Partnerships and limited liability companies are a very tax favorable business entity to conduct a family business or new enterprise.  However, depending on the type of asset distributed, the partner who made the initial contribution and who is receiving the distributed asset can have some surprising results as discussed below.

Also, family limited partnerships (FLPs) have served as a popular estate planning tool over the last decade by providing individuals valuation discounts, creditor protection, ownership continuity, and family wealth management opportunities.

At inception, many business owners or families do not consider the tax traps waiting for them when the inevitable occurs: the day when one or more members/partners want to withdraw from the entity and take a portion of the business’s assets with them.
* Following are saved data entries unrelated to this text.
Within TM, Ca1 O2 Rh2 Sr1 [Pmmm] (2/2 superlattice) is found to have a density of states within about 0.4 eV of the Fermi level of 0.657 states/eV per atom. Within PBEsol, Ni2Au [P-3m1] is found to have a density of 13.43 g/cm³, a mean distance to the nearest neighbour of 2.490 Å, a lattice constant a of 2.688 Å, a lattice constant c of 6.208 Å and a mean distance from Au to its 12 nearest neighbours of 2.688 Å. Ir4GaSn2Pb [P-6m2] (1 + 1 superlattice) was studied in r2SCAN, where its formation energy equals -0.13 eV per atom. Within BEEF-vdW, Ru1 Si1 Te4 [Pca2<sub>1</sub>] (2/2 superlattice) is found to have a computed band gap of 0.00 eV. Pd1 Ru1 [P-3m1] (2/2 superlattice) was studied in PBEsol, where its density of states within about 0.4 eV of the Fermi level equals 1.124 states/eV per atom. Within WC, O1 Rb1 [Cmce] is found to have a formation energy of -1.26 eV per atom. Experiment gives Rb2O2 (Immm) a formation enthalpy of -472 kJ/mol (298 K). Within r2SCAN, MnAsTe2 [R-3m] (2 + 2 superlattice) is found to have a magnetic moment of 1.00 μB per atom. Within RPA@r2SCAN, NaAgCdSe2 [P3m1] is found to have a formation energy of -0.74 eV per atom. Within HISS, Hf2 N1 Ti1 [Cmmm] is found to have a volume of 16.3 Å³ per atom. Within HSE06+D3(BJ), 1T-tantalum disulfide is found to have a volume of 18.0 Å³ per atom. When TaS2 (Fmm2) is measured, the volume is 35.06 Å³/atom (diffraction). Au5 Cu5 Sn2 [P2<sub>1</sub>] (2/2 superlattice) was studied in HSE06, where its formation energy equals -0.05 eV per atom. cubic perovskite BaNbO<sub>3</sub> was studied in MACE-MPA-0 (machine-learned potential), where its volume equals 14.3 Å³ per atom. When it is measured, the volume is 13.18 Å³/atom (diffraction). Si4 Ta1 Ti1 [F222] (1/1 superlattice) was studied in PBEsol+DMFT, where its largest lasting moment of a d shell in the paramagnet equals 0.060 μB, its largest instantaneous moment of a d shell equals 1.626 μB and its mass enhancement of the quasiparticles equals 1.046. Within PBEsol, Ca1 Pt4 Sb4 Sr1 [P4mm] (1/1 superlattice) is found to have a formation energy of -0.74 eV per atom. Within PBEsol, Ag1 Cu1 S1 Se1 Sr2 Te4 Y2 [Cm] (2/2 superlattice) is found to have a computed band gap of 0.55 eV. Within HISS+SOC, Nb1 Ru3 [P6<sub>3</sub>/mmc] is found to have a computed band gap of 0.00 eV. When Nb1 Ru3 (phase not stated) is measured, the band gap is 0 eV (a metal, no gap).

Computed values

SrRuZn₂ (R-3m), ISPIN = 1 | r2SCAN | mass density 6.89 g/cc | cohesive energy per atom 2.86 eV per atom | N(EF) 0.34 per eV per atom
NbTcB (Pmma) | r2SCAN | ΔHf -0.64 eV per atom
Rb₂LiIrF₆ (Fm-3m), gap: HSE06, wavelength: 589, thickness: 500 | r2SCAN with independent particles and HSE06's gap, at 589 nm | refractive index n at 589 nm (below the direct band gap) 1.59 | birefringence Δn at 589 nm for a photon energy below the direct gap 0.000
Zr₄Ir₇Sn₆ (Im-3m) | PBE | theoretical band gap Eg 0.00 eV
NiSb2O6 (P42/mnm) | r2SCAN+rVV10 | cell volume per atom 11.1 Å³ per atom
Ta₂NbCl₇ (I4/mmm) | HSE06 | theoretical minimum vertical gap between the valence and conduction bands 1.21 eV
Nb₅B₂P (I4/mcm) | r2SCAN | mass density 7.63 g/cc | formation energy ΔEcp relative to the most competing phases 423 meV per atom | cohesive energy per atom 6.42 eV per atom | N(EF) 0.62 per eV per atom
Y2Rh (I4/mcm) | r2SCAN | mass density 6.31 g/cc | formation energy ΔEcp relative to the most competing phases 59 meV per atom | cohesive energy per atom 5.17 eV per atom | N(EF) 1.03 per eV per atom
Sr₂Zn₂ZrN₄ (R-3m) | r2SCAN | ΔHf -0.91 eV per atom
YCr₄P₂ (P4₂/mnm) | r2SCAN | cell volume per atom 15.3 Å³ per atom
BaAgGe (P-6m2) | r2SCAN | mass density 6.08 g/cc | formation energy ΔEcp relative to the most competing phases 67 meV per atom | cohesive energy per atom 3.37 eV per atom | N(EF) 0.85 per eV per atom
K₂OsTaO₆ (Imma) | a study of an altermagnet's splitting in HSE06 (with r2SCAN+rVV10's k-mesh correction) | HSE06 mean altermagnetic band splitting 0.043 eV
WO₃ (P2₁/c) | r2SCAN+rVV10 | cell volume per atom 12.7 Å³ per atom [measured: WO3 (P4/nmm): volume = 13.83 Å³/atom (diffraction)]
CaSbTe (P4/nmm) | r2SCAN | theoretical band gap Eg 0.00 eV
PbSn₂Br₆ (C2/m) | r2SCAN+rVV10 | theoretical band gap Eg 2.51 eV
alpha″-Fe₈N, transition: Curie | r2SCAN linear response, Monte Carlo | linear-response Curie temperature TC 1697 K [measured: Curie temperature = 810 K]
(C₄H₆O₂)(Br₂) (P2₁/c) | r2SCAN+D4 | net magnetic moment μ 0.00 μB per atom
WRu₄Al₃ (Im-3m) | r2SCAN | net magnetic moment μ 0.00 μB per atom
Mn₂OI₂ (I4/mmm) | r2SCAN+U+rVV10 | net magnetic moment μ 0.00 μB per atom
LiLuMgTe₃ (R3m) | r2SCAN+rVV10 | cell volume per atom 29.3 Å³ per atom
LuHf₄O₃ (R-3m) | HSE06 | net magnetic moment μ 0.00 μB per atom
KCuZnAs₄ (I-4m2) | r2SCAN+rVV10 | ΔHf -0.19 eV per atom
Os₃As₂P₄ (Pnnm) | r2SCAN | ion-clamped dielectric constant (r²SCAN) 16.83
CaSe·2H2O (P4mm), compare: mixture | RPBE | volume V from the Hammer–Hansen–Nørskov functional (RPBE) 12.14 Å³ per atom | E_form (GGA-RPBE) -1.096 eV per atom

When this happens, avoiding tax can be surprisingly complex, and the entire transaction requires careful analysis.

Most tax advisors know that partnership contributions and distributions usually occur tax-free. IRC 731 generally allows a current or liquidating distribution to a partner to be tax-free unless he or she receives money that exceeds the tax basis of his or her partnership interest. Money, as discussed below, may sometimes include marketable securities. If the distribution consists solely of property other than money, the partner will not recognize taxable income.

The key difference between a current and a liquidating property distribution is the partner’s tax basis in the asset or assets received. In a current distribution, an asset has the same basis as it had in the hands of the partnership. In a liquidating distribution, the asset has a basis equal to the partner’s basis in his or her partnership interest, less any money received, plus any income recognized under IRC 731

Thus, generally, only money distributions can create gain or loss. Property distributions result in no immediate income or loss. Any inherent gain or loss will be recognized on a subsequent sale of the property by the recipient partner. However, there are several complex rules, popularly known as the “mixing bowl” rules, which need to be navigated when making property distributions. Each of them may require a partner to recognize taxable income, even in a family context.  I will deal only with where a property distribution to one partner can create taxable income for another partner who contributed the property.

The contributing partner doesn’t report the “built-in-gain” on the property when it’s contributed. The partnership takes the same basis in the property that the partner had, and the partner’s basis in the partnership interest received for the property is equal to the pre-contribution basis in the property.

Example (1). John contributes land with a basis of $10,000 and a value of $16,000 to a partnership in exchange for a 50% partnership interest. John doesn’t recognize gain. The partnership’s basis in the land and John’s basis in his interest are both $10,000.

Although the gain isn’t recognized by the contributing partner at the time of the contribution, the parties must keep track of the built-in gain so it can be specially allocated to the contributing partner when the partnership sells it. Only the gain in the property when it’s contributed is specially allocated. Any later, additional gain is allocated according to the partnership agreement.

Example (2). In Example (1), the partnership sells the property for $18,000, incurring a gain of $8,000, since its basis was $10,000. The $6,000 of built-in gain is allocated to John. The remaining $2,000 of gain (representing appreciation that occurred while the partnership owned the property) is allocated equally between John and the other partners.

Conclusion.  Any attempt to liquidate a FLP should be executed with a high degree of planning. Consultation with a tax advisor is strongly advised. The applicable rules are complicated and should be analyzed in detail. Otherwise, unsuspecting families may face an unexpected and unwelcome tax liability.